Grasses are generally excluded from what I know because most of them (if not all) compete for nutrients and water at the same layer as the feeder roots of most fruittrees. Also because they are aggressive at shading and/or choking out other herbaceous plants. , If you're looking for a grass for the system...bunching grasses aren't too bad at aggressively spreading and casting too much shade in my experience but I'd still suggest avoiding grass altogether.
guess it depends on the SIZE of your property..and what you are growing..I have a fairly large group of gardens on our property, and there are some grasses grown here..
I have some ornamental grasses here and there among the gardens and I use the spring cuttings as a sort of hay mulch..and I have a very invasive grass called ribbon grass that grows down a couple of my banks, i tend to love it but most people probably don't.

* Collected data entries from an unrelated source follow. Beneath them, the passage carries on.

{"formula": "MgS2TeZn2", "sg": "#44", "xc": "PBE", "remark": "without LO-TO splitting", "maximum zone-center phonon frequency (no LO-TO splitting) [cm⁻¹]": 332}
{"formula": "rock-salt OSr", "sg": "#225", "xc": "SevenNet-0+D3(BJ) (machine-learned potential)", "remark": "without LO-TO splitting", "maximum zone-center phonon frequency (no LO-TO splitting) [cm⁻¹]": 212, "measured": "highest zone-centre phonon = 227 cm⁻¹ (infrared dielectric response)"}
{"formula": "Cd2S2SeZn", "sg": "#119", "xc": "PET-OMat-S (machine-learned potential)", "remark": "without LO-TO splitting", "maximum zone-center phonon frequency (no LO-TO splitting) [cm⁻¹]": 281}
{"formula": "rutile-type ZrO2", "sg": "P42/mnm", "xc": "PBEsol", "remark": "without LO-TO splitting", "maximum zone-center phonon frequency (no LO-TO splitting) [cm⁻¹]": 769, "measured": "ZrO2 (monoclinic, P21/c): highest zone-centre phonon = 753 cm⁻¹ (powder, Raman spectroscopy)"}
{"formula": "rock-salt PbSe", "sg": "Fm-3m", "xc": "PBE", "remark": "without LO-TO splitting", "maximum zone-center phonon frequency (no LO-TO splitting) [cm⁻¹]": 32, "measured": "zone-centre TO phonon = 44 cm⁻¹ (300 K)"}
{"formula": "Co4Fe3Ni2Sn3", "sg": "#164", "xc": "PET-OMat-S (machine-learned potential)", "remark": "without LO-TO splitting", "maximum zone-center phonon frequency (no LO-TO splitting) [cm⁻¹]": 228}
{"formula": "cubic antiperovskite Ca3GeO", "sg": "#221", "xc": "PBEsol", "remark": "without LO-TO splitting", "maximum zone-center phonon frequency (no LO-TO splitting) [cm⁻¹]": 346}
{"formula": "GaInTe2", "sg": "#140", "xc": "PET-OMAD-S (machine-learned potential)", "remark": "without LO-TO splitting", "maximum zone-center phonon frequency (no LO-TO splitting) [cm⁻¹]": 212}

I wouldn't recommend it near any crops that it might take over or food crops though..
I have grass / lawn paths through my food forest gardens as a trail..that is mowed..and the paths are mostly edged with a plastic edging or wooden bed border to keep the lawn/path grasses out of the beds themselves..i do NOT use any sprays or chemicals on those grasses.
there are also crop grasses such as corn and some grains..they are also useful..I am growing small patches..not acerage..of food grasses and other grains..here, but they are separate somewhat from the food forest gardens..I have a patch of oats and a patch of barley, both hulless, that are growing on the south edge of my aspen woods where it opens to a bank north of my pond, and haven't yet planted my corn, which is a grass, which will be in it's own patch as well away from the food forest..so it can have wind to pollinate it..I will be planting winter wheat in the food forest garden after the summer crops have been harvested as it will grow in the fallow soil ..you could also use a rye for the same thing..

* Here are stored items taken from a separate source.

Calculated properties

the gas-phase dissociative ionization e⁻ + MoCp(CO)2(NO) → MoCp(CO)(NO) + CO⁺ + 2 e⁻ / r²SCAN-D4//ωB97X-D3(BJ) (remark: not checked against measurements) / thermochemical threshold energy at 0 K: 16.27 eV
clean rutile TiO2(110) surface, reaction Ti(CH3COO)* + CH3COOH(g) → Ti(CH3COO)2* + H* (on O) at a top Ti atom (originally bonded to 5 O), 1.15 nm² slab cell / ωB97M-V//r²SCAN+rVV10 (remark: not checked against measurements; a state may be metastable; sensitive to the slab's thickness) / reaction energy of the ligand's uptake: -0.86 eV
freestanding (111)-oriented Hf0.5Zr0.5O2 thin film 5 cation layers thick, cut from the ferroelectric orthorhombic Pca2_1 phase, P ∥ c, alternating Hf/Zr planes, 5 H2O(ads)/45 Å² on each face / PBEsol on r²SCAN+rVV10 geometries (remark: not checked against measurements) / energy of the crystal that it was cut from relative to the bulk monoclinic (P21/c) phase: 55.2 meV per cation
reaction HMe-amd* → Me-amd* + H* on Al/Ni-terminated NiAl(110), HMe-amd: N,N'-dimethylacetamidine, Me-amd: N,N'-dimethylacetamidinate / r²SCAN+rVV10//rev-vdW-DF2 (remark: the same calculation in rev-vdW-DF2 missed its lab check) / activation barrier from the adsorbed reactant: 0.63 eV / energy of the transition state relative to the gas-phase reactant: -0.94 eV
initially clean monoclinic ZrO2(-111) with 6.8 HF per nm² adsorbed, 1.33 nm² slab cell / r²SCAN+rVV10 (remark: a rebuilt layer, which a real surface needn't reach) / highest occupied level of the slab (relative to vacuum): -7.43 eV / lowest unoccupied level of the slab (relative to vacuum): -3.36 eV
the gas-phase protolysis HfCl4 + CH3OH → Hf(CH3O)Cl3 + HCl / PW6B95-D3(BJ)//ωB97X-D3(BJ) (remark: the same calculation in ωB97M-V missed its lab check on transition metals' reaction enthalpies) / reaction enthalpy at 298 K: -4.4 kJ/mol
Ge(111) surface with each topmost Ge atom bonded to one Cl atom, etch step (*Ge)3GeCl + H2O(g) → (*Ge)3Ge(OH) + HCl(g) (H2O replacing Cl), A_cell = 1.25 nm² / transition-state theory on HSE06-D3(BJ)//r²SCAN+rVV10 with a ωB97M-V cluster correction (remark: r2SCAN+rVV10 missed its lab check on barriers) / log10 of the rate of crossing the barrier in s⁻¹ (from the gas at 1 Torr, per free site, 25 °C): -12.7 / log10 of the rate of crossing the barrier in s⁻¹ (from the gas at 1 Torr, per free site, 250 °C): -6.7 / log10 of the rate of crossing the barrier in s⁻¹ (from the gas at 1 Torr, per free site, 600 °C): -3.3 / log10 of the rate constant of crossing the barrier in s⁻¹ (from the adsorbed state, 25 °C): -6.1
an O vacancy near the interface of amorphous HfO2 on amorphous SiO2, 0.3 Å into the amorphous HfO2 from interface 1, total charge 0, reaction: the O vacancy + H2 → 2 H on its cations / DFT-HSE06 (remark: one path at one site in one model; the H2 is bound to the site; the reactants have a lower arrangement; not checked against measurements) / forward barrier: 0.23 eV / reaction energy (final less initial state): -1.17 eV
O vacancy in amorphous In–Ga–O with a cation ratio In:Ga of 1:1, S4 (180-atom structural model) / DFT-r2SCAN (remark: a learned potential made the glass; not checked against measurements) / mean energy over all O sites, relative to the most stable form found (charge +2, each only locally relaxed): 1.86 eV / standard deviation of the energy over all O sites (charge +2, each only locally relaxed): 0.76 eV
4H-SiC, vacancy-chlorine pair (VC–ClC), hh configuration (hexagonal C site + hexagonal C site), total magnetic moment 1 μB for q = 0 and 0 μB for q = -1 / DFT-HSE06 (remark: such energies were too low in their lab check) / vertical photoionization energy (electron release from charge -1): 0.86 eV / vertical emission energy if radiative (hole capture at charge -1): 2.28 eV
reactant complex for gas-phase abstraction from ZrCl4 by CH3 to give ZrCl3 and CH3Cl, doublet state / r²SCAN-D4//ωB97X-D3(BJ) (remark: not checked against measurements) / enthalpy at 298 K relative to the separated reactants: -16.2 kJ/mol
RuAl [Pm-3m, #221], W substituting for Al at the unstable stacking fault for [001] slip on the (110) plane / PBEsol on r²SCAN geometries (remark: not checked against measurements; the reference site may not be converged; the straight path's top, though a path that relaxes sideways is lower) / segregation energy (on the site nearest the fault plane, negative if bound): 0.873 eV / segregation energy (on the lowest site near the fault, negative if bound): 0.014 eV
In-Zn-O in the amorphous phase (In:Zn at. ratio 5:1), Zn atom (neighbours O at 2.01, 2.09 and 2.13 Å; H at 1.76 and 1.85 Å; nearest metal Zn at 2.88 Å; 1.74 Å from the defect) at an O vacancy holding two H (charge 0; as two H on metals; the missing O was bonded to 4 In and 1 Zn; nearest metals Zn at 1.7 Å, In at 2.4 Å, In at 2.6 Å, In at 2.7 Å and In at 2.7 Å) / LAK ΔSCF on r²SCAN geometries (remark: not checked against measurements; a learned potential made the glass) / core-level Zn 2p binding-energy shift (relative to its element's mean in the defect-free film): 0.34 eV
H loss from SiH4* to give SiH3* and H* on the Si-terminated (112) facet of tetragonal-phase MoSi2 already carrying 14.5 F adatoms per nm², slab cell with a surface area of 1.24 nm² / harmonic transition-state theory on RPBE//rev-vdW-DF2 (remark: the surface itself rearranges; the layer rearranges into a higher form than its reference, and a lower one may exist; an adsorbed state may be short-lived; the layer has a lower arrangement that the search missed; the barrier may be too high, as the path starts above the reactants' lowest state; the saddle has no imaginary mode on a rigid slab; may include a further rebuilding of the surface) / log10 of the backward rate constant in s⁻¹ (300 °C, per site at unit coverages): 1.4
step BH3* + F* → BH2* + HF* on Mo(110) with a preadsorbed F coverage of 10.7 nm⁻², slab cell with a surface area of 1.12 nm² / harmonic transition-state theory on rev-vdW-DF2 (remark: this method missed its lab check on clean surfaces' barriers; the layer rearranges into a higher form than its reference, and a lower one may exist; an adsorbed state may be short-lived; the layer has a lower arrangement that the search missed) / log10 of the backward rate constant in s⁻¹ (300 °C, per site at unit coverages): 6.4
F-covered AlN(10-10) at a coverage of 19.4 F atoms/nm², starting from the clean surface, 0.93 nm² slab cell / RPBE//r²SCAN+rVV10 (remark: a rebuilt layer, which a real surface needn't reach) / shift of the vacuum level from the unmodified surface (against the potential deep in the slab): 2.25 eV
gas-phase dissociation Co(allyl)(CO)3⁻ (rearranged) → Co(CO)3⁻ + allyl / ωB97M-V//ωB97X-D3(BJ) (remark: not checked against measurements; far from the other functionals; the double hybrid and the other functionals disagree) / dissociation energy at 0 K: 1.49 eV
Zn + Cs system (two neutral atoms in free space), spin treatment: unrestricted, state: lowest found / scalar-relativistic r²SCAN / net number of unpaired spins (0.3 Å apart): 1 / net number of unpaired spins (0.35 Å apart): 1 / net number of unpaired spins (0.4 Å apart): 1 / net number of unpaired spins (0.45 Å apart): 5 / net number of unpaired spins (0.5 Å apart): 3 / net number of unpaired spins (0.6 Å apart): 3
the aqueous oxidation of the Ge-H bond of Ge(GeH3)F2-H (a cluster model of germanium) by HO2⁻, 3 further explicit waters, etchant at 1 mol/L, multistep oxidation / ωB97M-V/SMD//B3LYP-D4 (remark: this method missed its lab check; probably too high, as this functional overestimates saddles with a long O-O bond; ωB97M-V's barriers for Ge and SiGe are far above those from measured etch rates) / Gibbs energy barrier at 25 °C (largest rise from the reactants or any minimum reached first, even off the path): 124.8 kJ/mol / log10 of the Eyring rate per bond in s⁻¹ (25 °C, 1 mol/L of etchant): -9.1 / log10 of the second-order Eyring rate constant per bond in L mol⁻¹ s⁻¹ (25 °C, dilute limit): -2.2
methylated amorphous SiO2 (a model of SiOCH), with 2.8 Si-CH3 and 1.4 OH per nm², reaction O-H* + Mo(NtBu)2(NMe2)2 → O-Mo(NtBu)2(NMe2)* + HNMe2 (Mo(NtBu)2(NMe2)2 = bis(tert-butylimido)bis(dimethylamido)molybdenum), 1.45 nm² cell, gas at 10 Pa / transition-state theory on ωB97M-V//r²SCAN+rVV10 (remark: r2SCAN+rVV10 missed its lab check on sticking probabilities; one patch of a glass that a learned potential made; the slab may have a lower form) / Arrhenius activation energy of the reaction from the adsorbed state (250 °C): 0.21 eV / log10 of the rate constant of the reaction from the adsorbed state in s⁻¹ (250 °C): 10.4 / log10 of the reverse rate constant in s⁻¹ (250 °C): 5.0 / log10 of the reaction probability per collision (250 °C): -0.3
H* + Ta(CH3)4Cl* → CH4* + Ta(CH3)3Cl* on Al-terminated Al3Ta(110) / rev-vdW-DF2 (remark: this method puts whole depositions too far uphill) / reaction energy (each species adsorbed separately): -1.36 eV
the reaction cyclo[C(CH2CH3)(SiI2)CHCHCHCH]* → (EtCp)* + SiI2* on Ru/Si-terminated CsCl-type RuSi(110) / r²SCAN+rVV10//rev-vdW-DF2 (remark: the same calculation in rev-vdW-DF2 missed its lab check) / activation barrier from the adsorbed reactant: 1.28 eV
3C-SiC (F-43m) with Te on 1.56% of the C sites (7.6×10²⁰ cm⁻³), periodic array of neutral dopants, at the undoped r2SCAN lattice, no spin-orbit coupling / DFT-r2SCAN (remark: not checked against measurements) / Fermi level above the conduction band edge (undoped host with as many electrons in jellium): 0.644 eV
a-Al2O3 slab with 7.2 surface OH per nm², reaction [C5H7O2]* + Mo(cht)(CO)3 → [C5H7O2]Mo(cht)(CO)2* + CO (Mo(cht)(CO)3 = tricarbonyl(cycloheptatriene)molybdenum) at a full inhibitor layer of acetylacetone (enol) (bound by Hacac + OH* → C5H7O2* + H2O; 3.6 per nm²), less one molecule per cell,, 1.11 nm² surface unit cell, gas-phase pressure of 10 Pa / transition-state theory on HSE06-D3(BJ)//r²SCAN+rVV10 (remark: not checked against measurements; a lower path may exist; from a constrained structure, not a true saddle; one patch of a glass that a learned potential made; the slab has a lower form; the top may be a constrained point on the way into the layer; with estimated vibrations) / log10 of the net rate per site in s⁻¹, ignoring competing reactions (150 °C): -28.1 / log10 of the net rate per site in s⁻¹, ignoring competing reactions (250 °C): -23.2 / log10 of the net rate per site in s⁻¹, ignoring competing reactions (350 °C): -19.8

so yeah, some of us still use grasses.
Bloom where you are planted.
we grow perennial bunching grasses for cut and repeat mulch, the benefit is this mulch is guaranteed foreign (weed) seedfree because its just grass leaves. these grass leaves are also a bit tougher than most lawn grasses or grain grasses and sticks around longer as a mulch.
the roots grow deeper accumulating nutrients that are lost from the topsoil layer, similar to comfrey.
they also provide nice microclimates between the various bunching grasses.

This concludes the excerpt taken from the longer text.